Based on the changing concentrations of salt, the researchers estimated that the total amount of water moving through the cycle in the form of evaporation and rain has increased by 2 to 4 percent for every 1.8 degrees Fahrenheit of warming. That is enough to intensify dryness in drought-prone areas like the Southwestern United States and to increase precipitation in areas vulnerable to extreme rain, like the Midwest.
In areas where evaporation increases, soils and plants lose more water to the air. But that moisture doesn’t stay in the atmosphere forever. Eventually it falls somewhere else as rain or snow, and the new mapping shows that’s happening in areas that are already wet.
Salt concentration, or salinity, is a good measure of how much water is added to and removed from the ocean, said co-author Nicolas Gruber, an environmental physicist at ETH Zürich.
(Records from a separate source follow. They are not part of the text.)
DFT results

CaZnOSe in Pnma by r2SCAN → electric field gradient Vzz at Se -9.25 ×10²¹ V/m², asymmetry parameter of the electric field gradient at Se 0.21
Sc₃AlSe₆ in Cmc2₁ by r2SCAN → electric field gradient Vzz at Al -0.98 ×10²¹ V/m², asymmetry parameter of the electric field gradient at Al 0.73, absolute value of eQV_zz/h at the aluminum nucleus 3.48 MHz, highest nuclear quadrupole resonance frequency of aluminum 0.962 MHz
Cu₃RhO₆ in R3 by r2SCAN → electric field gradient Vzz at Rh -2.99 ×10²¹ V/m², asymmetry parameter of the electric field gradient at Rh 0.00
Sc12Fe6In in Im-3 by r2SCAN → electric field gradient Vzz at Sc -2.72 ×10²¹ V/m², asymmetry parameter of the electric field gradient at Sc 0.10, absolute value of eQV_zz/h at the scandium nucleus 14.5 MHz, highest nuclear quadrupole resonance frequency of scandium 3.09 MHz, electric field gradient Vzz at Fe -5.27 ×10²¹ V/m², asymmetry parameter of the electric field gradient at Fe 0.37
Sr₂Ag₃Al₄Sn in P4̄m2 by r2SCAN → electric field gradient Vzz at Sr 3.15 ×10²¹ V/m², asymmetry parameter of the electric field gradient at Sr 0.62, absolute value of eQV_zz/h at the strontium nucleus 23.3 MHz, highest nuclear quadrupole resonance frequency of strontium 3.75 MHz, electric field gradient Vzz at Sn -10.2 ×10²¹ V/m², asymmetry parameter of the electric field gradient at Sn 0.00
TiTaMnCo in P4mm by r2SCAN → electric field gradient Vzz at Ti 0.05 ×10²¹ V/m², asymmetry parameter of the electric field gradient at Ti 0.00, absolute value of eQV_zz/h at the titanium nucleus 0.300 MHz, highest nuclear quadrupole resonance frequency of titanium 0.064 MHz, electric field gradient Vzz at Ta 6.39 ×10²¹ V/m², asymmetry parameter of the electric field gradient at Ta 0.00
Cs6HfS4 in P63mc by r2SCAN+rVV10 → electric field gradient Vzz at Hf -4.07 ×10²¹ V/m², asymmetry parameter of the electric field gradient at Hf 0.00, absolute value of eQV_zz/h at the hafnium nucleus 331 MHz, highest nuclear quadrupole resonance frequency of hafnium 71.0 MHz
NaBiMgCl₆ in P3̄1c by r2SCAN+rVV10 → electric field gradient Vzz at Na 0.012 ×10²¹ V/m², asymmetry parameter of the electric field gradient at Na 0.00, absolute value of eQV_zz/h at the sodium nucleus 0.031 MHz, highest nuclear quadrupole resonance frequency of sodium 0.015 MHz, electric field gradient Vzz at Bi 4.56 ×10²¹ V/m², asymmetry parameter of the electric field gradient at Bi 0.00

“It’s much more a recorder of environmental change than anything else in this context,” he said. “It’s a really good measure of the hydrological cycle, and over the ocean it works really well. It helps us understand the dynamics and the physics of the problem.”
The researchers pointed out that, with 3.6 degrees Fahrenheit warming, the point above which calamitous climate conditions are likely, the water cycle will intensify by between 4 and 8 percent, and perhaps more, if industrial air pollution with cooling effects is reduced.
The new study details regional changes—including increasing salt concentrations—in parts of the Caribbean and Indian Oceans, indicating less rainfall. The concentration of freshwater is increasing, on the other hand, across the Pacific and in the North Atlantic, where it could disrupt the Gulf Stream and the underlying Atlantic Meridional Overturning Current, a critical conveyor belt for global heat all the way from the Arctic to the Southern Ocean around Antarctica, said co-author Michael Mann, a climate scientist at Penn State.
Knowing where more water evaporates from the ocean can also help show where more rain will fall, so understanding and tracking the regional changes in salt concentration can improve projections for future extreme changes in precipitation.
Co-author John Fasullo, with the National Center for Atmospheric Research, said the new study provides an important global understanding of changes in salt concentration that will help pinpoint estimates of future regional change.
Understanding changes in ocean salt concentration is not only important because of how they affect the climate and weather. There are direct impacts to the ocean, as well, Mann said.
“First, ocean organisms are adapted to certain salinities,” he said. “If these start to change, then, along with warming and ocean acidification, it begins to challenge the adaptive capacity of marine organisms and ultimately the ocean food chain, and us.”
Salinity also influences seawater density, which determines the distribution of warm and cold layers of water in the ocean. That stratification has an impact on ocean circulation, tropical storms, ocean oxygen levels and nutrients in the upper ocean, Mann added. The study creates a salinity index that “provides a particularly clean, low noise, high signal, means for detecting the climate change signal,” he said.
The processes of precipitation and evaporation are speeding up because of human-caused global warming, and “perhaps the biggest impact is on water movement,” added John P. Abraham, an engineer and climate researcher at St. Thomas University in Minnesota, who was a co-author of the study.
“Because salty water is heavy, it wants to fall from the ocean surface to the ocean floor, called downwelling water,” he said. “Areas that are becoming less salty are lighter and they tend to stay at the surface. The upward and downward water motions are super important for ocean currents, because it causes nutrients to be brought to the surface for fish, and this regulates the climate around the world.”
The changes to precipitation and evaporation, he said, “will change the weather on the planet.”